The $\epsilon$-pseudospectrum of a linear operator $A$ is given by $$\Lambda_{\epsilon}(A) = \{\lambda\in\mathbb{C}: ||(\lambda\mathbb{I}-A)^{-1}||\geqslant\epsilon^{-1}\}.$$
Let $\Lambda(A) = \{\lambda\in\mathbb{C}:(\lambda\mathbb{I}-A) \mathrm{\,\,is\,\, not\,\, invertible}\}$ be the spectrum of $A$.
Is it true that $$\lim_{\epsilon\rightarrow 0}\Lambda_{\epsilon}(A) = \Lambda(A)?$$
I know that $\Lambda(A)$ is contained in $\Lambda_{\epsilon}(A)$, and intuitively it feels like the above must be true in at least some cases. However, I have not found a proof of this anywhere.

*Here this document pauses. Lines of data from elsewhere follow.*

When C2H18N8O8P2 (P-1) is calculated with r²SCAN+rVV10, the electric field gradient (EFG) Vzz at carbon nuclei is 2.71 ×10²¹ V/m², the ηQ(C) is 0.11, the electric field gradient (EFG) Vzz at phosphorus nuclei is 2.26 ×10²¹ V/m² and the ηQ(P) is 0.98. When Cs5Pb2S4 (C2/m) is calculated with r²SCAN+rVV10, the electric field gradient (EFG) Vzz at lead nuclei is 37.9 ×10²¹ V/m² and the ηQ(Pb) is 0.34. We ran r2SCAN on YAg6Al4 (P-6m2) and found that its electric field gradient (EFG) Vzz at yttrium nuclei is -3.03 ×10²¹ V/m² and its ηQ(Y) is 0.00. We ran r2SCAN on La2Ag (I4/mcm) and found that its electric field gradient (EFG) Vzz at lanthanum nuclei is -12.4 ×10²¹ V/m², its ηQ(La) is 0.30, its magnitude of the La quadrupole coupling constant is 61.6 MHz, its highest-frequency La NQR line is 13.1 MHz, its electric field gradient (EFG) Vzz at silver nuclei is -3.84 ×10²¹ V/m² and its ηQ(Ag) is 0.00.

Compound & System & Theory & Remark & Result \\
\hline
the gas-phase reaction Zn(C2H5)Cl → Zn(C2H5) + Cl & - & RPBE//PBE0-D3(BJ) & not checked against measurements & reaction enthalpy at 298 K 415.5 kJ/mol \\
the gas-phase ligand exchange In(CH3)3 + Zn(C2H5)2 → In(C2H5)(CH3)2 + Zn(C2H5)(CH3) & - & PBE0-D3(BJ)//ωB97X-D3(BJ) & not checked against measurements & reaction enthalpy at 298 K -4.7 kJ/mol \\
gas-phase reaction NbBr5 + H2O → NbBr4(OH) + HBr & - & ωB97M-V//PBE0-D3(BJ) & not checked against measurements & reaction enthalpy at 298 K -4.2 kJ/mol; Gibbs energy of reaction at 298 K and 1 bar -8 kJ/mol; Gibbs energy of reaction at 500 K and 1 bar -12 kJ/mol; Gibbs energy of reaction at 700 K and 1 bar -16 kJ/mol \\
gas-phase ligand exchange SiH3N(CH3)2 + AlH(CH3)2 → SiH4 + Al(N(CH3)2)(CH3)2 & - & CCSD(T)//ωB97X-D3(BJ) & not checked against measurements & reaction enthalpy at 298 K -55.1 kJ/mol \\
gas-phase reaction CH3CH2OH → CH3CHOH + H & - & CCSD(T)//PBE0-D3(BJ) & not checked against measurements & reaction enthalpy at 298 K 396.3 kJ/mol \\
the gas-phase reaction Al(C2H5)2Br → Al(C2H5) + CH3CH2Br & - & r2SCAN+rVV10//PBE0-D3(BJ) & not checked against measurements & reaction enthalpy at 298 K 336.9 kJ/mol \\
gas-phase reaction Rh(acac)(cod) → Rh(cyclo[CH2CH2CHCHCH2CHCHCH])(acac) + H & acac: acetylacetonate, cod: 1,5-cyclooctadiene & ωB97M(2)//PBE0-D3(BJ) & not checked against measurements & reaction enthalpy at 298 K 373.0 kJ/mol \\
gas-phase reaction Al(C2H5)2F → Al(C2H5)F + C2H5 & - & ωB97M-V//PBE0-D3(BJ) & not checked against measurements & reaction enthalpy at 298 K 327.8 kJ/mol \\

- Zr5GaSn3 in P63/mcm, hexagonal: DFT (r2SCAN) volume 21.4 A^3/atom; vs experimental value: volume 21.21 Å³/atom (diffraction)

Computed values

Compound; Space group; System; Functional; Result
copper (Cu); Fm-3m; Ag_Cu + O_i defect complex, 108-site supercell, pair separation 3.01 Å, 3 common host neighbors, O coordinated by 6 Cu; r²SCAN; "relaxation volume difference ΔΩ_rel (pair minus sum of isolated defects) -0.7 Å3; maximum displacement d_max of the host atoms 0.24 Å; q_Bader(Ag) -0.14 e; shortest silver-copper distance 2.59 Å; off-center displacement of Ag 0.01 Å; q_Bader(O) -1.14 e"
Al; Fm-3m; Cu-Cu pair (Cu on Al's site), 108-site supercell, 4.86 Å apart, on lattice sites 4.88 Å apart, sharing 2 host neighbours; r²SCAN; "relaxation volume difference ΔΩ_rel (pair minus sum of isolated defects) 0.5 Å3; maximum displacement d_max of the host atoms 0.04 Å; q_Bader(Cu) -0.81 e; shortest copper-aluminum distance 2.76 Å; off-center displacement of Cu 0.01 Å"
copper dialuminide (CuAl2); I4/mcm; Ti_Al + C_i defect complex, θ phase structure, 96-site supercell, 2.07 Å apart, sharing 3 host neighbours, C beside 4 Al; r²SCAN; "relaxation volume difference ΔΩ_rel (pair minus sum of isolated defects) -0.7 Å3; maximum displacement d_max of the host atoms 0.50 Å; q_Bader(Ti) 1.36 e; shortest titanium-copper distance 2.69 Å; off-center displacement of Ti 0.39 Å; q_Bader(C) -2.65 e"
Ru; P63/mmc; Ti-Ti pair (Ti on Ru's site), 96-site supercell, 4.19 Å apart, on lattice sites 4.27 Å apart, sharing 3 host neighbours; r²SCAN; "relaxation volume difference ΔΩ_rel (pair minus sum of isolated defects) 0.2 Å3; maximum displacement d_max of the host atoms 0.04 Å; q_Bader(Ti) 1.42 e; shortest titanium-ruthenium distance 2.64 Å; off-center displacement of Ti 0.04 Å"
molybdenum (Mo); Im-3m; Ti–Ti solute pair (both atoms on Mo lattice sites), 108-site supercell, pair separation 3.14 Å, lattice-site separation 3.15 Å, 4 common host neighbors; r²SCAN; "relaxation volume difference ΔΩ_rel (pair minus sum of isolated defects) 0.2 Å3; maximum displacement d_max of the host atoms 0.03 Å; q_Bader(Ti) 1.20 e; shortest titanium-molybdenum distance 2.75 Å; off-center displacement of Ti 0.01 Å"
nickel monoaluminide (NiAl); Pm-3m; O_Ni–O_Ni pair (both O atoms off-center), CsCl type structure, 108-site supercell, 2.64 Å apart, on lattice sites 2.86 Å apart, sharing no host neighbours, one O beside 1 Ni and 4 Al, one O beside 4 Al; r²SCAN; "relaxation volume difference ΔΩ_rel (pair minus sum of isolated defects) -2.7 Å3; maximum displacement d_max of the host atoms 0.30 Å; net Bader charge of oxygen, the lower of its 2 different values -1.79 e; q_Bader(O), higher of 2 distinct values -1.70 e; shortest oxygen-nickel distance 1.97 Å; smallest of the 2 distinct O off-site displacements 1.20 Å"
iridium (Ir); Fm-3m; C-O pair, with C interstitial and O substituting off-center for Ir,, supercell of 108 sites, d(C–O) = 2.68 Å, no host neighbors in common, CN(C–Ir) = 5, CN(O–Ir) = 3; r²SCAN; "relaxation volume difference ΔΩ_rel (pair minus sum of isolated defects) -1.2 Å3; maximum displacement d_max of the host atoms 0.12 Å; q_Bader(C) -0.52 e; shortest carbon-iridium distance 2.00 Å; q_Bader(O) -0.80 e; shortest oxygen-iridium distance 2.00 Å"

Yes, this is always true. As $\Lambda_{\varepsilon}$ is decreasing, we have $$\lim\limits_{\varepsilon \to 0} \, \Lambda_{\varepsilon}(A) = \bigcap\limits_{\epsilon > 0} \Lambda_{\varepsilon}(A).$$ By definition, $\Lambda(A) \subseteq \bigcap\limits_{\epsilon > 0} \Lambda_{\varepsilon}(A)$. Conversely, assume $\lambda \in \bigcap\limits_{\epsilon > 0} \Lambda_{\varepsilon}(A)$. Then $||(\lambda\mathbb{I}-A)^{-1}||\geqslant\varepsilon^{-1}$ for all $\varepsilon > 0$. Hence the inverse of $\lambda\mathbb{I}-A$ is not bounded and so $\lambda \in \Lambda(A)$.